Research design and techniques
The study introduces a two-phase predictive vertical scaling mechanism that combines kernel-level telemetry with online learning algorithms. In the first phase, holistic metrics are collected—ranging from kernel-level run-queue latency and block I/O stalls to container-level CPU and memory usage—and fed into a calibrated Random Forest classifier. This classifier generates a performance degradation likelihood score. In the second phase, a contextual multi-armed bandit algorithm uses this degradation estimate, along with current utilization metrics, to learn over successive iterations how CPU and memory allocations should be adjusted. This involves striking a balance between resource savings and performance risk.
The framework has been implemented on Kubernetes and evaluated against industry standards, including the Vertical Pod Autoscaler and SHOWAR.
Results: resource savings versus performance and stability considerations
The results paint a nuanced picture of optimization considerations. The proposed mechanism eliminated all out-of-memory errors in both benchmark applications tested (Google Cloud Online Boutique and Train Ticket), while existing state-of-the-art solutions exhibited multiple OOM failures. In addition, up to 3x less CPU throttling was achieved compared to these solutions, while maintaining a similar level of CPU resource allocation.
However, these gains come with trade-offs. The approach exhibits higher end-to-end latency than simpler existing solutions, likely due to the overhead introduced by frequent resource adjustments and kernel-level instrumentation.

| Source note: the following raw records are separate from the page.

Li2BaAs2 (space group No. 139) by DFT (r2SCAN) -> formation energy -1.0 eV per atom
BeZn3Se4 (space group R3m), (11-20) surface, 9.7 Å film by vdW-DF3-opt1 -> electron affinity 4.0 eV
BaY2NiO5(100) slab (space group No. 71), 3.7 Å film by DFT (r2SCAN) (remark: not the ground state) -> surface energy 1.1 J/m²
Y5SiTe5 (space group C2/m) by hybrid DFT (HSE06) -> calculated band gap 0.0 eV
Au12AgZn3 (space group No. 123), neutral Au vacancy (V_Au) (site 4 of 5), 32-atom cell by HSE12s -> density of states within about 0.4 eV of the Fermi level 0.232 states/eV per atom
Pb4SSe3 (space group No. 44), Sb substituting for Pb (Sb_Pb) (site 2 of 3), 1 in 16 by hybrid DFT (HSE06) (remark: doubtful: it includes the strain energy of another functional's geometry) -> substitution energy 1.7 eV
HfTiMoCu (space group No. 99), neutral Mo-on-Hf antisite defect (Mo_Hf), 32-atom cell, from the pure elements by optB88-vdW (remark: doubtful: it includes the strain energy of another functional's geometry) -> formation energy 0.8 eV
Hf6In2N (space group No. 225), neutral Hf vacancy (V_Hf), 36-atom cell, from the pure elements by hybrid DFT (HSE06) (remark: doubtful: it includes the strain energy of another functional's geometry) -> formation energy 2.1 eV
Ga2BiSbS4 (space group No. 10) by DFT (LDA) (remark: doubtful: it includes the strain energy of another functional's geometry) -> energy of mixing from GaBiS2 and GaSbS2 in the R-3m structure 0.559 meV/atom
SrSiAs2 (space group I-42d) by r²SCAN-L -> formation energy -0.7 eV per atom
Y2ScIn2(100) slab (space group No. 127), 15.6 Å film by DFT (LDA) -> density of states within about 0.2 eV of the Fermi level 1.182 states/eV per atom
K2Pd2CoS4(110) slab (space group No. 69), 5.3 Å film by hybrid DFT (HSE06) -> net magnetic moment 0.3 μB per atom
HfNiGe(010) slab (space group No. 62), 3.8 Å film by DFT (PBEsol) -> density of states within about 0.2 eV of the Fermi level 0.634 states/eV per atom
Bi4V2O11 (space group No. 2), neutral vanadium-on-Bi antisite defect (site 2 of 2), 34-atom cell by DFT (r2SCAN) (remark: doubtful) -> calculated widest gap near the Fermi level 1.244 eV
Ni2AgCu3 (space group No. 123) by PBEsol+DMFT -> largest lasting moment of a d shell in the paramagnet 0.247 μB, largest instantaneous moment of a d shell 0.983 μB, mass enhancement of the quasiparticles 1.798
PdAu3Al (space group No. 12), neutral Pd vacancy (V_Pd), 30-atom cell by DFT (LDA) -> density of states within about 0.4 eV of the Fermi level 0.314 states/eV per atom
Sr4Nb3SbO14 (space group No. 8) by SOGGA11 (remark: doubtful: it includes the strain energy of another functional's geometry) -> formation energy -2.4 eV per atom
VMoSi (space group P-62m) by hybrid DFT (HSE06) -> calculated band gap 0.0 eV
Au3Ag8(100) slab (space group No. 12), 4.4 Å film by DFT (r2SCAN) -> work function 4.5 eV
MgHf4Zn5(110) slab (space group No. 123), 4.6 Å film by optPBE-vdW -> density of states within about 0.2 eV of the Fermi level 0.930 states/eV per atom
Cd3ZnSe3Te (space group No. 6), neutral Zn-on-Cd antisite defect (Zn_Cd) (site 1 of 3), 32-atom cell by DFT (r2SCAN) -> calculated widest gap near the Fermi level 1.106 eV, calculated gap between filled and empty levels 1.106 eV
ε-W2C, Mo substituting for W (Mo_W), 1 in 18 by DFT (r2SCAN) -> lattice constant a 5.224 Å, lattice constant c 4.747 Å, mean distance from the doped site to its 3 nearest neighbours 2.116 Å, change in volume per atom -0.011 %
SrPdRhGe2 (space group No. 129), neutral Sr vacancy (V_Sr), 30-atom cell by vdW-DF3-opt2 -> density of states within about 0.4 eV of the Fermi level 0.467 states/eV per atom
FeSn2 (space group No. 69), Ca substituting for Sn (Ca_Sn) (site 1 of 2), 1 in 24 by DFT (r2SCAN) -> lattice constant a 5.329 Å, lattice constant b 9.293 Å, lattice constant c 9.434 Å, mean distance from the doped site to its 15 nearest neighbours 3.246 Å, change in volume per atom 1.199 %
MgY3Pd4 (space group No. 123), neutral B at an interstitial site (B_i), 32-atom cell, from the pure elements by DFT (PBEsol) -> formation energy 1.2 eV
Sn5Ge5Si6 (space group No. 156), neutral Sn self-interstitial (Sn_i), 48-atom cell, from the pure elements by DFT (r2SCAN) -> formation energy 2.6 eV
Mo2S3Te (space group No. 26), neutral S vacancy (V_S) (site 3 of 3), 24-atom cell, from the pure elements by r²SCAN+rVV10 -> formation energy 3.4 eV
ZnInF6 (space group R-3) by DFT (r2SCAN) -> formation energy -2.3 eV per atom
delta-Mn2GeO4(010) slab, 9.3 Å film by r²SCAN+rVV10 (remark: not the ground state) -> ionization potential 4.2 eV
Sc6GeTe5 (space group No. 12) by DFT (PBEsol) -> bulk modulus 69 GPa
Sr3TaTi2O9 (space group No. 164), neutral Ta-on-Sr antisite defect (Ta_Sr) (site 1 of 2), 45-atom cell by DFT (r2SCAN) -> mean outward shift of the defect site's first shell of neighbours 0.004 Å, largest shift of a host atom 0.312 Å
FeCo2Pt5Ni2 (space group No. 10) by DFT (PBEsol) -> calculated band gap 0.0 eV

Implications and future research
The research highlights the close correlation between resource efficiency and application stability in containerized environments. Although the proposed mechanism excels at preventing performance degradation thanks to its predictive capabilities, it entails significant overhead in terms of CPU and memory usage for monitoring and decision-making components. The findings show that no single autoscaling configuration is universally optimal. Operators must consciously choose where their systems lie on the curve between aggressive resource optimization and conservative performance protection.
Future research could focus on reducing the overhead of kernel-level instrumentation, optimizing the granularity of scaling actions, and integrating this approach with horizontal autoscaling to achieve more holistic resource management strategies.